**Work instructions:** Transcribe the listing below in its entirety, exactly.

**Data excerpt:**
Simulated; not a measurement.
{"formula": "SrYAgS3", "space_group": "Pnma", "property": "Bader charges", "method": {"name": "r²SCAN, with Bader's analysis of the density", "program": "our DFT code", "known_error": "In our tests on over 100 crystals, our DFT code's and VASP's mean charges of an element differed by 0.01 e in the median, and by about 0.3 e at most, in perchlorates, where our DFT code's match a calculation with all the electrons."}, "notes": ["Sites are numbered by element in the order of the structure's list, and are given only where an element's atoms differ by 0.05 e or more.", "A Bader charge is not an oxidation state: in a salt it's usually smaller, and in an alloy it also counts how the atoms share the space.", "Our own script averages the atoms' charges, and gives any maximum of the density on a bond between two like atoms of a non-metal or metalloid to those atoms.", "The remaining notes are on the crystal's structure and ground state.", "r²SCAN puts Cu's and Ag's filled d levels too high, so such a compound's gap is typically 0.6 to 1.1 eV too narrow, and can close."], "caution": "The crystal's structure or ground state is in some doubt; see the notes after the results.", "structure": {"cell": {"a": 13.391, "b": 4.031, "c": 10.454}, "sites": [["Ag", "4c", 0.0021, 0.25, 0.092], ["Sr", "4c", 0.2684, 0.25, 0.5406], ["Y", "4c", 0.4843, 0.25, 0.8312], ["S", "4c", 0.1162, 0.25, 0.8743], ["S", "4c", 0.1434, 0.25, 0.2517], ["S", "4c", 0.3967, 0.25, 0.0663]], "relaxed_in": "r²SCAN", "starting_structure": "a calculated one from the Open Quantum Materials Database"}, "values": {"mean_charges_e": {"Ag": 0.21, "Sr": 1.57, "Y": 2.02, "S": -1.26}, "charges_of_unlike_sites_e": {"S1": -1.08, "S2": -1.29, "S3": -1.42}, "mean_basin_volumes_Å3": {"Ag": 18.4, "Sr": 19.2, "Y": 14.3, "S": 29.7}}, "ground_state": {"method": "r²SCAN", "program": "our DFT code", "energy_above_hull_meV_per_atom": 25, "magnetic_order": "none"}, "notes_on_the_results": {"notes": ["The remaining notes are on the crystal's structure and ground state.", "Another structure of this formula, one from OQMD in space group C2/m, lies 21 meV per atom below the crystal."]}, "run_times": {"this_property": ["Our DFT code, r²SCAN single point with Bader charges (24 atoms, 72 k-points): 22 s on 16 vCPUs (Intel Xeon)."]}}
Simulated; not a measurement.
{"formula": "Ca3SiO4Cl2", "space_group": "P2_1/c", "property": "large polarons", "method": {"name": "r²SCAN, by Fröhlich's model and Feynman's solution of it, from the band masses, the Born charges and the vibrations at Γ", "program": "dft", "known_error": "In our tests on six simple semiconductors and halides, the electrons' coupling lay within 20% of the value that follows from measurements in five (listed by Devreese, arXiv:cond-mat/0004497) and was half of it in CuCl (whose measured phonon we took from memory), and holes, edges of d or f bands and compounds of Pb, Bi or Po weren't tested."}, "notes": ["Masses are in electron masses, at the polar phonons' energy from each band edge, and α is the Fröhlich coupling. The model leaves out short-range forces, which can trap a carrier whatever its α.", "Here k is in the reciprocal vectors of the cell that is given.", "The remaining notes are on the crystal's structure and ground state.", "The gap in r²SCAN is typically 20 to 30% too narrow, by our tests."], "caution": "Some of these results are doubtful; see the notes after them.", "structure": {"cell": {"a": 9.806, "b": 6.716, "c": 10.853, "beta": 105.72}, "sites": [["Ca", "4e", 0.0732, 0.2179, 0.388], ["Ca", "4e", 0.3038, 0.7412, 0.4548], ["Ca", "4e", 0.4198, 0.0422, 0.7282], ["Si", "4e", 0.3805, 0.2498, 0.4699], ["O", "4e", 0.2664, 0.0833, 0.8939], ["O", "4e", 0.2793, 0.0695, 0.4957], ["O", "4e", 0.4842, 0.1975, 0.3799], ["O", "4e", 0.4849, 0.1878, 0.1086], ["Cl", "4e", 0.0087, 0.203, 0.6243], ["Cl", "4e", 0.2173, 0.6767, 0.6826]], "relaxed_in": "r²SCAN", "starting_structure": "a measured one from the Crystallography Open Database"}, "values": {"electron_frohlich_coupling": 3.11, "electron_polaron_binding_meV": 156, "electron_polaron_mass_m_e": 1.2, "hole_frohlich_coupling": null, "hole_polaron_binding_meV": null, "hole_polaron_mass_m_e": null, "mean_longitudinal_polar_phonon_meV": 48}, "ground_state": {"method": "r²SCAN", "program": "dft", "energy_above_hull_meV_per_atom": 0, "magnetic_order": "none"}, "notes_on_the_results": {"notes": ["ε∞ is 2.85 and ε₀ is 8.24, and 1/ε∞ − 1/ε₀, as a mean over directions, is 0.229. The longitudinal polar modes that screen most lie between 18 and 118 meV. One mean stands for them only roughly.", "Electrons, at Γ: the conductivity mass is 0.60, and α uses ⟨√m⟩² = 0.60. Summed over the polar modes, α is 3.11, and with a mean phonon of 48 meV the length √(ħ/2mω) is 11.5 Å. The polaron is bound by 156 meV, and its mass is 1.2.", "Holes, at the zone-boundary point k = (0.5, 0, 0): the conductivity mass is 2.7, and α uses ⟨√m⟩² = 3.6. Summed over the polar modes, α is 7.61, and with a mean phonon of 48 meV the length √(ħ/2mω) is 4.7 Å. The polaron is bound by 432 meV, and its mass is 440. With the band's anisotropy, the coupling is taken to add to the polaron's mass as α = 10.73 would in a round band. By direction and band, the masses run from about 1.1 to 14 or more, so one mass stands for them only roughly. The polaron's binding and mass are unsure, since so strongly coupled a carrier may well trap itself and hop, which a large polaron's model doesn't describe. None of these numbers for the holes counts as a value, since in r²SCAN another valley at Γ, or a flat stretch of the band, lies within 0.05 eV of their edge, and the model leaves that out."]}, "run_times": {"this_property": ["r²SCAN DFPT Γ-point phonons, permittivity and Born charges with their ground state (40 atoms, 18 k-points, further k-points of its own for the field's response): 73 s on 16 vCPUs (AMD EPYC).", "r²SCAN single point with band energies, 4 runs (40 atoms, 18 k-points): from 6 s (bands at 5 k-points) to 96 s (bands at 105 k-points) on 16 vCPUs, summing to 3.5 min.", "Together these used 75 vCPU-minutes."]}}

**Solution:**
Simulated; not a measurement.
{"formula": "SrYAgS3", "space_group": "Pnma", "property": "Bader charges", "method": {"name": "r²SCAN, with Bader's analysis of the density", "program": "our DFT code", "known_error": "In our tests on over 100 crystals, our DFT code's and VASP's mean charges of an element differed by 0.01 e in the median, and by about 0.3 e at most, in perchlorates, where our DFT code's match a calculation with all the electrons."}, "notes": ["Sites are numbered by element in the order of the structure's list, and are given only where an element's atoms differ by 0.05 e or more.", "A Bader charge is not an oxidation state: in a salt it's usually smaller, and in an alloy it also counts how the atoms share the space.", "Our own script averages the atoms' charges, and gives any maximum of the density on a bond between two like atoms of a non-metal or metalloid to those atoms.", "The remaining notes are on the crystal's structure and ground state.", "r²SCAN puts Cu's and Ag's filled d levels too high, so such a compound's gap is typically 0.6 to 1.1 eV too narrow, and can close."], "caution": "The crystal's structure or ground state is in some doubt; see the notes after the results.", "structure": {"cell": {"a": 13.391, "b": 4.031, "c": 10.454}, "sites": [["Ag", "4c", 0.0021, 0.25, 0.092], ["Sr", "4c", 0.2684, 0.25, 0.5406], ["Y", "4c", 0.4843, 0.25, 0.8312], ["S", "4c", 0.1162, 0.25, 0.8743], ["S", "4c", 0.1434, 0.25, 0.2517], ["S", "4c", 0.3967, 0.25, 0.0663]], "relaxed_in": "r²SCAN", "starting_structure": "a calculated one from the Open Quantum Materials Database"}, "values": {"mean_charges_e": {"Ag": 0.21, "Sr": 1.57, "Y": 2.02, "S": -1.26}, "charges_of_unlike_sites_e": {"S1": -1.08, "S2": -1.29, "S3": -1.42}, "mean_basin_volumes_Å3": {"Ag": 18.4, "Sr": 19.2, "Y": 14.3, "S": 29.7}}, "ground_state": {"method": "r²SCAN", "program": "our DFT code", "energy_above_hull_meV_per_atom": 25, "magnetic_order": "none"}, "notes_on_the_results": {"notes": ["The remaining notes are on the crystal's structure and ground state.", "Another structure of this formula, one from OQMD in space group C2/m, lies 21 meV per atom below the crystal."]}, "run_times": {"this_property": ["Our DFT code, r²SCAN single point with Bader charges (24 atoms, 72 k-points): 22 s on 16 vCPUs (Intel Xeon)."]}}
Simulated; not a measurement.
{"formula": "Ca3SiO4Cl2", "space_group": "P2_1/c", "property": "large polarons", "method": {"name": "r²SCAN, by Fröhlich's model and Feynman's solution of it, from the band masses, the Born charges and the vibrations at Γ", "program": "dft", "known_error": "In our tests on six simple semiconductors and halides, the electrons' coupling lay within 20% of the value that follows from measurements in five (listed by Devreese, arXiv:cond-mat/0004497) and was half of it in CuCl (whose measured phonon we took from memory), and holes, edges of d or f bands and compounds of Pb, Bi or Po weren't tested."}, "notes": ["Masses are in electron masses, at the polar phonons' energy from each band edge, and α is the Fröhlich coupling. The model leaves out short-range forces, which can trap a carrier whatever its α.", "Here k is in the reciprocal vectors of the cell that is given.", "The remaining notes are on the crystal's structure and ground state.", "The gap in r²SCAN is typically 20 to 30% too narrow, by our tests."], "caution": "Some of these results are doubtful; see the notes after them.", "structure": {"cell": {"a": 9.806, "b": 6.716, "c": 10.853, "beta": 105.72}, "sites": [["Ca", "4e", 0.0732, 0.2179, 0.388], ["Ca", "4e", 0.3038, 0.7412, 0.4548], ["Ca", "4e", 0.4198, 0.0422, 0.7282], ["Si", "4e", 0.3805, 0.2498, 0.4699], ["O", "4e", 0.2664, 0.0833, 0.8939], ["O", "4e", 0.2793, 0.0695, 0.4957], ["O", "4e", 0.4842, 0.1975, 0.3799], ["O", "4e", 0.4849, 0.1878, 0.1086], ["Cl", "4e", 0.0087, 0.203, 0.6243], ["Cl", "4e", 0.2173, 0.6767, 0.6826]], "relaxed_in": "r²SCAN", "starting_structure": "a measured one from the Crystallography Open Database"}, "values": {"electron_frohlich_coupling": 3.11, "electron_polaron_binding_meV": 156, "electron_polaron_mass_m_e": 1.2, "hole_frohlich_coupling": null, "hole_polaron_binding_meV": null, "hole_polaron_mass_m_e": null, "mean_longitudinal_polar_phonon_meV": 48}, "ground_state": {"method": "r²SCAN", "program": "dft", "energy_above_hull_meV_per_atom": 0, "magnetic_order": "none"}, "notes_on_the_results": {"notes": ["ε∞ is 2.85 and ε₀ is 8.24, and 1/ε∞ − 1/ε₀, as a mean over directions, is 0.229. The longitudinal polar modes that screen most lie between 18 and 118 meV. One mean stands for them only roughly.", "Electrons, at Γ: the conductivity mass is 0.60, and α uses ⟨√m⟩² = 0.60. Summed over the polar modes, α is 3.11, and with a mean phonon of 48 meV the length √(ħ/2mω) is 11.5 Å. The polaron is bound by 156 meV, and its mass is 1.2.", "Holes, at the zone-boundary point k = (0.5, 0, 0): the conductivity mass is 2.7, and α uses ⟨√m⟩² = 3.6. Summed over the polar modes, α is 7.61, and with a mean phonon of 48 meV the length √(ħ/2mω) is 4.7 Å. The polaron is bound by 432 meV, and its mass is 440. With the band's anisotropy, the coupling is taken to add to the polaron's mass as α = 10.73 would in a round band. By direction and band, the masses run from about 1.1 to 14 or more, so one mass stands for them only roughly. The polaron's binding and mass are unsure, since so strongly coupled a carrier may well trap itself and hop, which a large polaron's model doesn't describe. None of these numbers for the holes counts as a value, since in r²SCAN another valley at Γ, or a flat stretch of the band, lies within 0.05 eV of their edge, and the model leaves that out."]}, "run_times": {"this_property": ["r²SCAN DFPT Γ-point phonons, permittivity and Born charges with their ground state (40 atoms, 18 k-points, further k-points of its own for the field's response): 73 s on 16 vCPUs (AMD EPYC).", "r²SCAN single point with band energies, 4 runs (40 atoms, 18 k-points): from 6 s (bands at 5 k-points) to 96 s (bands at 105 k-points) on 16 vCPUs, summing to 3.5 min.", "Together these used 75 vCPU-minutes."]}}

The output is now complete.